Wednesday, November 30, 2011

Establishing In-State Tuition

Choosing the right college involves several considerations, and most parents would rank financial issues at the top of the list. If you are going to help fund your teenager’s college education, you should have expectations and limitations on just how much money you are willing to sink into the endeavor. Some parents may put a cap on how much they will pay, while some may agree to in-state tuition rates and leave anything over those costs to the student.

For the family that falls into that second category and has a teenager who has her heart set on attending a public out-of-state institution, there are some options. First, of course, is to apply for scholarships or grants—a task that requires lots of research and dedication—but it worth the effort. The student also can apply for student loans, but another option that I hear many young people discuss is to move to the state with the desired university and establish residency.

I believe that option appeals to many young people because it allows them to move out of mom and dad’s house as planned and become their own person. To meet the “domicile” requirements, most universities require that the student reside in the state for a full year and demonstrate a physical presence and prove intent of making the state his or her home.

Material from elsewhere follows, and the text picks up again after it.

[0.63, 0.36], "depth_of_the_deepest_atom_whose_bonding_differs_from_the_bulks_angstrom": 3.8, "k_mesh": [6, 4, 1], "largest_force_eV_per_angstrom": 0.099, "relaxation_settled": true, "thickest_mixed_layer_angstrom": 2.2, "contact_atoms": 35, "contact_atoms_over_3.6_angstrom_from_the_semiconductors": 19, "structure_from_the_learned_potential": {"lattice_angstrom": [[0.0, 5.545, 0.0], [-7.841, 0.0, 0.0], [-2.081, 2.055, 41.482]], "species": ["Mo", "Mo", "Mo", "Mo", "Zr", "Zr", "Mo", "Mo", "Si", "Ge", "Si", "Ge", "Zr", "Zr", "Si", "Si", "Ge", "Ge", "Si", "Ge", "Ge", "Si", "Si", "Si", "Ge", "Ge", "Si", "Si", "Ge", "Ge", "Si", "Si", "Ge", "Ge", "Si", "Si", "Ge", "Ge", "Si", "Si", "Ge", "Ge", "Si", "Si", "Ge", "Ge", "Si", "Si", "Ge", "Ge", "Ge", "Ge", "Si", "Si", "Si", "Ge", "Si", "Ge", "Ge", "Ge", "Si", "Si", "Zr", "Zr", "Ge", "Si", "Ge", "Mo", "Si", "Mo", "Zr", "Zr", "Mo", "Mo", "Mo", "Zr", "Mo", "Zr", "Mo", "Mo", "Mo", "Zr", "Mo", "Zr", "Mo", "Mo", "Mo", "Zr", "Mo", "Zr", "Mo"], "cartesian_positions_angstrom": [[-7.413, 2.565, -15.77], [-3.525, 5.336, -15.672], [-1.587, 1.147, -14.619], [-1.592, 3.948, -14.579], [-6.476, 5.342, -14.428], [-4.408, 2.577, -14.33], [-7.447, 2.52, -13.203], [-3.518, -0.11, -12.806], [-2.065, 2.458, -12.467], [-0.88, -0.209, -12.445], [-5.569, 1.247, -12.114], [-5.594, 3.973, -12.0], [-3.707, 2.577, -10.405], [-7.424, 2.547, -10.333], [-7.366, 5.299, -10.32], [-3.273, 5.361, -10.314], [-1.477, 0.84, -9.154], [-5.42, 0.742, -9.144], [-5.927, 2.749, -7.906], [-0.164, 4.281, -7.963], [-4.054, 4.249, -7.992], [-2.017, 2.756, -7.848], [-3.906, -0.014, -5.926], [0.02, -0.006, -5.906], [-5.868, 1.397, -5.89], [-1.949, 1.386, -5.863], [-1.96, 2.772, -3.921], [-5.881, 2.772, -3.921], [-3.921, 4.158, -3.921], [0.0, 4.158, -3.921], [0.0, 0.0, -1.96], [-3.921, 0.0, -1.96], [-1.96, 1.386, -1.96], [-5.881, 1.386, -1.96], [-5.881, 2.772, 0.0], [-1.96, 2.772, 0.0], [0.0, 4.158, 0.0], [-3.921, 4.158, 0.0], [-3.921, 0.0, 1.96], [0.0, 0.0, 1.96], [-5.881, 1.386, 1.96], [-1.96, 1.386, 1.96], [-1.96, 2.772, 3.921], [-5.881, 2.772, 3.921], [-3.921, 4.158, 3.921], [0.0, 4.158, 3.921], [0.004, 0.006, 5.87], [-3.932, -0.0, 5.884], [-1.966, 1.383, 5.878], [-5.879, 1.4, 5.917], [-7.83, 4.144, 7.808], [-3.941, 4.166, 7.853], [-1.976, 2.784, 7.826], [-5.878, 2.752, 7.934], [-7.821, 5.594, 9.714], [-1.99, 1.364, 9.763], [-3.961, 5.528, 9.835], [-5.876, 1.427, 9.984], [-7.847, 4.185, 11.571], [-3.97, 4.134, 11.798], [-2.019, 2.655, 11.786], [-5.767, 2.616, 12.186], [-2.277, 0.214, 13.326], [-0.164, 3.055, 13.84], [-7.483, 0.374, 14.254], [-4.612, 4.441, 14.549], [-2.876, 2.363, 14.673], [-5.504, 1.925, 14.85], [-1.507, 4.587, 15.646], [-3.642, 0.417, 16.441], [-6.59, 4.552, 16.563], [-0.784, 1.835, 16.64], [-3.725, 3.305, 16.825], [-5.608, 1.827, 17.809], [-1.699, 4.634, 18.059], [-4.648, 4.64, 19.213], [-7.534, 0.469, 19.168], [-2.699, 1.835, 19.223], [-7.537, 3.211, 19.204], [-1.677, 4.616, 20.582], [-5.614, 1.849, 20.487], [-0.667, 1.845, 21.829], [-3.666, 3.224, 21.808], [-6.589, 4.622, 21.832], [-3.66, 0.463, 21.808], [-5.605, 1.847, 23.126], [-1.662, 4.618, 23.136], [-4.628, 4.62, 24.396], [-7.532, 0.469, 24.501], [-2.654, 1.843, 24.382], [-7.529, 3.228, 24.503]]}, "structure_relaxed_in_r2scan": {"lattice_angstrom": [[0.0, 5.545, 0.0], [-7.841, 0.0, 0.0], [-2.093, 2.091, 41.446]], "species": ["Mo", "Mo", "Mo", "Mo", "Zr", "Zr", "Mo", "Mo", "Si", "Ge", "Si", "Ge", "Zr", "Zr", "Si", "Si", "Ge", "Ge", "Si", "Ge", "Ge", "Si", "Si", "Si", "Ge", "Ge", "Si", "Si", "Ge", "Ge", "Si", "Si", "Ge", "Ge", "Si", "Si", "Ge", "Ge", "Si", "Si", "Ge", "Ge", "Si", "Si", "Ge", "Ge", "Si", "Si", "Ge", "Ge", "Ge", "Ge", "Si", "Si", "Si", "Ge", "Si", "Ge", "Ge", "Ge", "Si", "Si", "Zr", "Zr", "Ge", "Si", "Ge", "Mo", "Si", "Mo", "Zr", "Zr", "Mo", "Mo", "Mo", "Zr", "Mo", "Zr", "Mo", "Mo", "Mo", "Zr", "Mo", "Zr", "Mo", "Mo", "Mo", "Zr", "Mo", "Zr", "Mo"], "cartesian_positions_angstrom": [[-7.391, 2.541, -15.752], [-3.566, 5.321, -15.649], [-1.62, 1.119, -14.551], [-1.647, 3.906, -14.645], [-6.55, 5.322, -14.435], [-4.412, 2.562, -14.322], [-7.443, 2.56, -13.25], [-3.585, -0.119, -12.844], [-2.086, 2.507, -12.462], [-0.94, -0.458, -12.485], [-5.627, 1.261, -12.107], [-5.623, 3.992, -12.015], [-3.74, 2.61, -10.4], [-7.415, 2.613, -10.341], [-7.443, 5.369, -10.433], [-3.409, 5.406, -10.358], [-1.551, 0.854, -9.21], [-5.489, 0.765, -9.151], [-5.898, 2.77, -7.875], [-0.132, 4.32, -8.006], [-3.984, 4.227, -7.965], [-1.962, 2.751, -7.852], [-3.903, -0.012, -5.912], [0.014, -0.007, -5.905], [-5.875, 1.388, -5.892], [-1.95, 1.394, -5.867], [-1.96, 2.772, -3.921], [-5.881, 2.772, -3.921], [-3.921, 4.158, -3.921], [0.0, 4.158, -3.921], [0.0, 0.0, -1.96], [-3.921, 0.0, -1.96], [-1.96, 1.386, -1.96], [-5.881, 1.386, -1.96], [-5.881, 2.772, 0.0], [-1.96, 2.772, 0.0], [0.0, 4.158, 0.0], [-3.921, 4.158, 0.0], [-3.921, 0.0, 1.96], [0.0, 0.0, 1.96], [-5.881, 1.386, 1.96], [-1.96, 1.386, 1.96], [-1.96, 2.772, 3.921], [-5.881, 2.772, 3.921], [-3.921, 4.158, 3.921], [0.0, 4.158, 3.921], [0.005, -0.002, 5.876], [-3.929, -0.002, 5.883], [-1.962, 1.382, 5.875], [-5.882, 1.394, 5.912], [-7.832, 4.142, 7.822], [-3.94, 4.16, 7.845], [-1.975, 2.78, 7.824], [-5.876, 2.749, 7.92], [-7.828, 5.592, 9.731], [-1.989, 1.376, 9.769], [-3.934, 5.512, 9.829], [-5.857, 1.411, 9.963], [-7.842, 4.173, 11.603], [-3.947, 4.124, 11.814], [-1.999, 2.611, 11.824], [-5.78, 2.625, 12.114], [-2.299, 0.202, 13.416], [-0.096, 3.017, 13.888], [-7.484, 0.326, 14.247], [-4.61, 4.384, 14.576], [-2.838, 2.463, 14.656], [-5.499, 1.844, 14.932], [-1.427, 4.57, 15.647], [-3.622, 0.465, 16.324], [-6.564, 4.573, 16.572], [-0.748, 1.825, 16.632], [-3.7, 3.326, 16.855], [-5.582, 1.845, 17.791], [-1.67, 4.659, 18.05], [-4.643, 4.675, 19.197], [-7.547, 0.487, 19.162], [-2.698, 1.861, 19.217], [-7.551, 3.235, 19.207], [-1.706, 4.634, 20.558], [-5.641, 1.878, 20.467], [-0.694, 1.86, 21.802], [-3.676, 3.24, 21.812], [-6.606, 4.64, 21.807], [-3.675, 0.493, 21.795], [-5.628, 1.867, 23.106], [-1.692, 4.635, 23.112], [-4.638, 4.634, 24.383], [-7.556, 0.496, 24.437], [-2.693, 1.863, 24.371], [-7.556, 3.246, 24.429]]}}, {"contact_face": "(100)", "contact_strains_percent": [3.3, -2.6], "area_angstrom2": 87.0, "formula": "Ge52Mo35Si52Zr24", "electron_barrier_eV": 0.54, "hole_barrier_eV": 0.5, "interface_energy_J_per_m2": 0.18, "rough_electron_barriers_at_the_semiconductors_upper_and_lower_faces_from_the_field_in_its_middle_eV": [0.61, 0.47], "depth_of_the_deepest_atom_whose_bonding_differs_from_the_bulks_angstrom": 6.0, "k_mesh": [6, 2, 1], "largest_force_eV_per_angstrom": 0.16, "relaxation_settled": true, "thickest_mixed_layer_angstrom": 2.4, "contact_atoms": 59, "contact_atoms_over_3.6_angstrom_from_the_semiconductors": 30, "structure_from_the_learned_potential": {"lattice_angstrom": [[0.0, 5.545, 0.0], [-15.682, 0.0, 0.0], [-0.428, 0.958, 37.085]], "species": ["Mo", "Mo", "Mo", "Mo", "Mo", "Mo", "Zr", "Zr", "Zr", "Si", "Mo", "Mo", "Mo", "Mo", "Mo", "Zr", "Zr", "Zr", "Ge", "Si", "Ge", "Si", "Ge", "Si", "Ge", "Zr", "Si", "Ge", "Si", "Ge", "Ge", "Ge", "Si", "Si", "Si", "Si", "Ge", "Si", "Si", "Ge", "Ge", "Ge", "Si", "Si", "Si", "Si", "Ge", "Ge", "Ge", "Ge", "Si", "Si", "Si", "Si", "Ge", "Ge", "Ge", "Ge", "Si", "Si", "Si", "Si", "Ge", "Ge", "Ge", "Ge", "Si", "Si", "Si", "Si", "Ge", "Ge", "Ge", "Ge", "Si", "Si", "Si", "Si", "Ge", "Ge", "Ge", "Ge", "Si", "Si", "Si", "Si", "Ge", "Ge", "Ge", "Ge", "Si", "Si", "Si", "Si", "Ge", "Ge", "Ge", "Ge", "Si", "Ge", "Si", "Ge", "Si", "Ge", "Si", "Si", "Ge", "Ge", "Ge", "Si", "Ge", "Si", "Ge", "Si", "Zr", "Zr", "Ge", "Si", "Ge", "Ge", "Ge", "Si", "Si", "Si", "Zr", "Zr", "Zr", "Mo", "Mo", "Mo", "Mo", "Mo", "Mo", "Zr", "Zr", "Zr", "Mo", "Mo", "Mo", "Mo", "Mo", "Mo", "Zr", "Zr", "Zr", "Mo", "Mo", "Mo", "Mo", "Mo", "Mo", "Zr", "Zr", "Zr", "Mo", "Mo", "Mo", "Mo", "Mo", "Mo", "Zr", "Zr", "Zr"], "cartesian_positions_angstrom": [[-14.291, 2.202, -15.584], [-9.046, 2.204, -15.6], [-3.815, 2.208, -15.586], [-9.06, 4.988, -15.571], [-3.807, 4.994, -15.578], [-14.272, 4.971, -15.529], [-11.668, 0.931, -14.618], [-6.401, 0.815, -14.667], [-1.225, 0.823, -14.644], [-12.944, 3.497, -13.776], [-7.713, 3.559, -13.73], [-15.513, 3.586, -13.706], [-5.112, 3.594, -13.682], [-2.502, 3.632, -13.636], [-10.382, 3.683, -13.611], [-14.307, 0.987, -12.724], [-9.023, 0.867, -12.741], [-3.772, 0.962, -12.536], [-11.725, 5.324, -12.155], [-1.13, 2.14, -12.096], [-6.466, 5.104, -12.109], [-6.444, 2.101, -12.084], [-1.013, 5.081, -12.034], [-9.014, 3.558, -11.509], [-3.828, 3.743, -11.367], [-11.661, 2.575, -11.398], [-7.896, 5.274, -10.004], [-13.735, 1.358, -9.854], [-0.085, 5.576, -9.837], [-1.952, 1.537, -9.804], [-9.742, 1.279, -9.782], [-5.965, 1.39, -9.772], [-3.915, 0.055, -9.763], [-11.793, 5.437, -9.752], [-13.754, 2.703, -7.874], [-9.738, 2.692, -7.837], [-15.661, 4.15, -7.893], [-5.857, 2.832, -7.857], [-1.988, 2.862, -7.834], [-7.846, 4.147, -7.862], [-3.922, 4.248, -7.778], [-11.744, 4.022, -7.82], [-11.763, -0.035, -5.905], [-7.83, -0.004, -5.899], [-3.924, 0.06, -5.835], [0.001, -0.011, -5.908], [-13.722, 1.365, -5.881], [-9.798, 1.351, -5.864], [-5.889, 1.422, -5.898], [-1.945, 1.411, -5.901], [-9.802, 2.772, -3.921], [-5.881, 2.772, -3.921], [-1.96, 2.772, -3.921], [-13.722, 2.772, -3.921], [-11.762, 4.158, -3.921], [-7.841, 4.158, -3.921], [-3.921, 4.158, -3.921], [0.0, 4.158, -3.921], [-7.841, 0.0, -1.96], [-3.921, 0.0, -1.96], [0.0, 0.0, -1.96], [-11.762, 0.0, -1.96], [-9.802, 1.386, -1.96], [-5.881, 1.386, -1.96], [-1.96, 1.386, -1.96], [-13.722, 1.386, -1.96], [-5.881, 2.772, 0.0], [-1.96, 2.772, 0.0], [-13.722, 2.772, 0.0], [-9.802, 2.772, 0.0], [-7.841, 4.158, 0.0], [-3.921, 4.158, 0.0], [0.0, 4.158, 0.0], [-11.762, 4.158, 0.0], [-3.921, 0.0, 1.96], [0.0, 0.0, 1.96], [-11.762, 0.0, 1.96], [-7.841, 0.0, 1.96], [-5.881, 1.386, 1.96], [-1.96, 1.386, 1.96], [-13.722, 1.386, 1.96], [-9.802, 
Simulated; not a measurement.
{"material": "Cd(0001) on Si₃N₄(0001) (α-silicon nitride structure)", "family": "metal films on covalent crystals", "design": {"metal": "Cd(0001)", "substrate": "alpha-Si3N4(0001)"}, "interface": "Cd(0001) on Si₃N₄(0001) (α-silicon nitride structure)", "metal_structure": "hcp", "model": "A clean film on a clean face, at 0 K. It is strained to a common cell with at least six of its atoms to a layer, and never to a smaller one or a multiple of that, even where the two lattices match, so it usually meets the face at many different sites. The work of adhesion is the work to part them, or twice the metal's surface energy if that is less. The contact angle follows from it by the Young–Dupré equation.", "method": "r²SCAN+rVV10 with PAW at 450 eV, in the DFT code. The learned potential PET-MAD searched for the face's reconstruction and the film's placing, and DFT relaxed the lowest that it found, with the ceramic's lower half held and the film's outer layers rigid. There is no dipole correction. Each material's crystal and surface energy, and an insulator's band edges, were calculated once beforehand, and aren't among this design's timed runs.", "check_against_measurements": {"summary": "This method failed its check. The work of adhesion was compared with published wetting, mostly read at second hand. Nearly all is of liquid drops, whose works were divided by 0.78, the median ratio of the liquids' measured tensions to the calculated surface energies. On 27 pairs, changes were 0.65 J/m² off, where 0.45 was allowed and predicting none gives 0.61, and the values were 0.7 J/m² too high on average, perhaps because the measured faces were oxidised. Changes of metal on one crystal were 0.44 off, against 0.70, and changes of crystal 0.92, against 0.36. The angle was not scored, and the height and the barrier are unchecked. Only six of the listed crystals were compared, and no film of Sb, Bi or a compound.", "properties": {}}, "work_of_adhesion_J_per_m2": 0.42, "work_to_part_J_per_m2": 0.42, "work_to_part_before_sides_relax_J_per_m2": 0.44, "work_to_part_by_PET_MAD_J_per_m2": 0.23, "given_back_as_sides_relax_J_per_m2": {"film": 0.01, "ceramic": 0.01}, "contact_angle_degrees": 95, "metal_surface_energy_J_per_m2": 0.46, "ceramic_surface_energy_mean_of_both_faces_J_per_m2": 2.71, "first_layer_above_highest_ceramic_atom_angstrom": 2.92, "first_layer_to_nearest_ceramic_atom": {"Cd–N": {"least_angstrom": 2.79, "mean_angstrom": 3.5, "film_atoms": 7, "film_atoms_near_the_least": 3, "near_means_within_angstrom": 0.35}, "Cd–Si": {"least_angstrom": 3.65, "mean_angstrom": 3.95, "film_atoms": 7, "film_atoms_near_the_least": 3, "near_means_within_angstrom": 0.35}}, "in_the_top_angstrom_of_a_cell_of_the_bare_face": "4 N and 3 Si", "area_angstrom2": 51.9, "film_principal_strains": [-0.0143, -0.0143], "angle_as_laid_between_film_shortest_in_plane_bond_and_face_shortest_repeat_degrees": 19.1, "k_mesh": [4, 4, 1], "electron_barrier_with_HSE06_edges_eV": 2.51, "ceramic_HSE06_gap_on_its_mesh_eV": 6.14, "barrier_range_over_the_middle_atoms_eV": 0.39, "barrier_definition": "The bulk's HSE06 conduction edge, lined up on the electrostatic potential at the slab's middle atoms, less the slab's r²SCAN+rVV10 Fermi level. The range is the span of those atoms' line-ups. That span is between single sites of a thin, relaxed slab, and isn't the mean's error. In 173 test designs the innermost atoms alone moved the mean by at most about 0.25 eV.", "bulk_HSE06_and_r2SCAN_edges_seconds_on_16_CPUs": 224, "crystals": ["Si₃N₄ is indexed in P31c, with a = 7.742 Å, c = 5.614 Å, as DFT relaxed it. It started from the Materials Project's entry mp-2245, which PET-MAD relaxed first."], "structure_relaxed_by_PET_MAD": {"cell_angstrom": [[-3.871, 6.705, 0.0], [-7.742, 0.0, 0.0], [0.0, 0.0, 32.861]], "elements": ["N", "N", "N", "Si", "Si", "Si", "N", "N", "Si", "Si", "Si", "N", "N", "N", "N", "N", "N", "Si", "Si", "Si", "N", "N", "Si", "Si", "Si", "N", "N", "N", "N", "N", "N", "Si", "Si", "Si", "N", "N", "Si", "Si", "Si", "N", "N", "N", "N", "N", "N", "Si", "Si", "Si", "N", "N", "Si", "Si", "Si", "N", "N", "N", "Cd", "Cd", "Cd", "Cd", "Cd", "Cd", "Cd", "Cd", "Cd", "Cd", "Cd", "Cd", "Cd", "Cd", "Cd", "Cd", "Cd", "Cd", "Cd", "Cd", "Cd", "Cd", "Cd", "Cd", "Cd", "Cd", "Cd", "Cd"], "positions_angstrom": [[-5.569, 2.568, 6.002], [-2.764, 0.285, 5.84], [-2.72, 3.748, 5.825], [-1.308, 0.948, 6.092], [-4.232, 3.606, 6.315], [-6.131, 0.968, 6.135], [-7.563, 0.58, 5.5], [-7.802, 4.51, 6.773], [-9.345, 3.77, 7.065], [-7.491, 6.225, 7.026], [-6.5, 3.534, 7.199], [-5.12, 4.563, 7.389], [-8.894, 2.123, 7.353], [-5.298, 0.027, 7.271], [-6.613, 2.628, 8.675], [-9.908, 4.387, 8.635], [-6.737, 6.373, 8.647], [-8.056, 1.694, 8.775], [-9.969, 6.11, 8.722], [-5.188, 5.599, 8.76], [-11.6, 6.704, 8.706], [-3.873, 2.236, 9.574], [-3.649, 0.549, 9.915], [-2.522, 3.27, 9.915], [-5.442, 2.886, 9.915], [-1.242, 2.114, 10.137], [-5.29, 0.019, 10.137], [-5.081, 4.572, 10.137], [-6.066, 2.299, 11.449], [-2.831, 0.307, 11.453], [-2.716, 4.104, 11.45], [-1.316, 1.133, 11.561], [-4.194, 5.001, 11.556], [-6.109, 0.571, 11.554], [-0.003, 0.0, 11.628], [-7.74, 4.471, 12.331], [-9.3, 3.878, 12.698], [-7.48, 6.12, 12.697], [-6.446, 3.418, 12.697], [-5.118, 4.547, 12.936], [-8.987, 2.163, 12.937], [-9.123, 6.702, 12.932], [-6.806, 2.62, 14.287], [-9.815, 4.586, 14.288], [-6.608, 6.208, 14.287], [-8.294, 1.677, 14.455], [-9.886, 6.348, 14.454], [-5.047, 5.39, 14.453], [-3.873, 6.706, 14.655], [-3.871, 2.235, 14.044], [-3.319, 0.912, 15.018], [-3.004, 3.376, 15.014], [-5.294, 2.41, 15.016], [-1.952, 1.98, 15.617], [-5.055, 0.698, 15.612], [-4.61, 4.026, 15.616], [-9.412, 4.803, 18.827], [-11.586, 6.762, 18.87], [-14.368, 5.85, 18.859], [-13.73, 8.684, 18.218], [-16.575, 7.682, 18.329], [-16.056, 10.652, 18.206], [-10.987, 9.634, 18.864], [-16.007, 6.156, 21.662], [-10.468, 8.065, 21.686], [-13.244, 7.104, 21.677], [-12.694, 9.968, 21.67], [-15.449, 9.019, 21.631], [-11.024, 5.179, 21.682], [-17.65, 10.93, 21.675], [-9.367, 4.864, 24.576], [-11.579, 6.779, 24.576], [-14.344, 5.821, 24.576], [-13.791, 8.695, 24.576], [-16.556, 7.737, 24.576], [-16.003, 10.611, 24.576], [-11.026, 9.653, 24.576], [-16.003, 6.141, 27.361], [-10.473, 8.056, 27.361], [-13.238, 7.098, 27.361], [-12.685, 9.972, 27.361], [-15.45, 9.014, 27.361], [-11.026, 5.183, 27.361], [-17.662, 10.93, 27.361]]}, "structure_relaxed_by_DFT": {"cell_angstrom": [[-3.871, 6.705, 0.0], [-7.742, 0.0, 0.0], [0.0, 0.0, 32.861]], "elements": ["N", "N", "N", "Si", "Si", "Si", "N", "N", "Si", "Si", "Si", "N", "N", "N", "N", "N", "N", "Si", "Si", "Si", "N", "N", "Si", "Si", "Si", "N", "N", "N", "N", "N", "N", "Si", "Si", "Si", "N", "N", "Si", "Si", "Si", "N", "N", "N", "N", "N", "N", "Si", "Si", "Si", "N", "N", "Si", "Si", "Si", "N", "N", "N", "Cd", "Cd", "Cd", "Cd", "Cd", "Cd", "Cd", "Cd", "Cd", "Cd", "Cd", "Cd", "Cd", "Cd", "Cd", "Cd", "Cd", "Cd", "Cd", "Cd", "Cd", "Cd", "Cd", "Cd", "Cd", "Cd", "Cd", "Cd"], "positions_angstrom": [[-5.569, 2.568, 6.002], [-2.764, 0.285, 5.84], [-2.72, 3.748, 5.825], [-1.308, 0.948, 6.092], [-4.232, 3.606, 6.315], [-6.131, 0.968, 6.135], [-7.563, 0.58, 5.5], [-7.802, 4.51, 6.773], [-9.345, 3.77, 7.065], [-7.491, 6.225, 7.026], [-6.5, 3.534, 7.199], [-5.12, 4.563, 7.389], [-8.894, 2.123, 7.353], [-5.298, 0.027, 7.271], [-6.613, 2.628, 8.675], [-9.908, 4.387, 8.635], [-6.737, 6.373, 8.647], [-8.056, 1.694, 8.775], [-9.969, 6.11, 8.722], [-5.188, 5.599, 8.76], [-11.6, 6.704, 8.706], [-3.873, 2.236, 9.574], [-3.649, 0.549, 9.915], [-2.522, 3.27, 9.915], [-5.442, 2.886, 9.915], [-1.242, 2.114, 10.137], [-5.29, 0.019, 10.137], [-5.081, 4.572, 10.137], [-6.071, 2.3, 11.44], [-2.829, 0.304, 11.442], [-2.716, 4.108, 11.44], [-1.315, 1.137, 11.566], [-4.198, 5.001, 11.562], [-6.107, 0.569, 11.56], [-0.003, 0.001, 11.609], [-7.742, 4.473, 12.319], [-9.299, 3.881, 12.701], [-7.478, 6.118, 12.701], [-6.45, 3.42, 12.701], [-5.13, 4.556, 12.921], [-8.973, 2.169, 12.922], [-9.124, 6.69, 12.919], [-6.801, 2.619, 14.272], [-9.817, 4.586, 14.271], [-6.607, 6.215, 14.27], [-8.294, 1.682, 14.457], [-9.883, 6.348, 14.457], [-5.048, 5.391, 14.455], [-3.871, 6.708, 14.597], [-3.87, 2.238, 14.066], [-3.317, 0.912, 15.033], [-3.0, 3.381, 15.032], [-5.296, 2.421, 15.032], [-1.933, 1.983, 15.572], [-5.061, 0.688, 15.57], [-4.618, 4.045, 15.571], [-9.382, 4.839, 18.564], [-11.588, 6.764, 18.649], [-14.36, 5.819, 18.59], [-13.779, 8.677, 18.359], [-16.573, 7.709, 18.388], [-16.025, 10.617, 18.354], [-11.026, 9.641, 18.568], [-16.0, 6.132, 21.348], [-10.459, 8.042, 21.37], [-13.237, 7.091, 21.385], [-12.685, 9.954, 21.341], [-15.444, 8.998, 21.364], [-11.026, 5.159, 21.381], [-17.651, 10.912, 21.341], [-9.37, 4.854, 24.118], [-11.582, 6.77, 24.118], [-14.347, 5.812, 24.118], [-13.794, 8.686, 24.118], [-16.559, 7.728, 24.118], [-16.006, 10.601, 24.118], [-11.029, 9.644, 24.118], [-16.006, 6.132, 26.904], [-10.476, 8.047, 26.904], [-13.241, 7.089, 26.904], [-12.688, 9.963, 26.904], [-15.453, 9.005, 26.904], [-11.029, 5.174, 26.904], [-17.665, 10.921, 26.904]]}, "run_times": ["search of a film's placings with PET-MAD (84 atoms): 49 s on 16 vCPUs (AMD EPYC).", "r²SCAN+rVV10 relaxation of a slab, 5 runs (28 to 84 atoms): 60 to 335 s each on 16 vCPUs (AMD EPYC, Intel Xeon).", "r²SCAN+rVV10 levels of a slab (84 atoms): 123 s on 16 vCPUs (Intel Xeon)."]}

That demonstration includes things like holding a full time job, obtaining a driver’s license, registering a vehicle, owning a home or holding a lease agreement, going through all needed changes of addresses, and paying state taxes. In addition, mom and dad can no longer claim that student as a dependent on their taxes.

But I caution that the student do some research before setting her heart on this option. Like many people, I assumed that any student could pursue this course as long as he or she was 18 years old. Graduate from high school, move to California, establish residency in a year, and apply for in-state tuition. Unfortunately, not all states allow an 18 year old to establish residency on their own for purposes of in-state tuition. Two that I know of, Colorado and California, do not consider domicile separation from parents as means for in-state tuition if, at the beginning of the 12-month domicile year, they were 22 years of age or younger. I know of two under-23, Colorado residency-establishing hopefuls whose school plans were dashed when they discovered this hitch. Checking Web sites of a few other state’s universities—Oregon, Nebraska, and Florida—it appears they do allow in-state tuition for students over 18 that have established domicile separation.

In my research, I also discovered that Texas A&M University allows a “non-resident student who holds a competitive academic scholarship of at least $1000 for the academic year or summer for which the student is enrolled” to pay in-state tuition and fees. That seems like a great deal.

The point is to do your research before starting on any path. The time and effort you spend discovering the restrictions, or the opportunities, of the preferred college is well worth it. What are the rules governing residency requirements for the university your student fancies?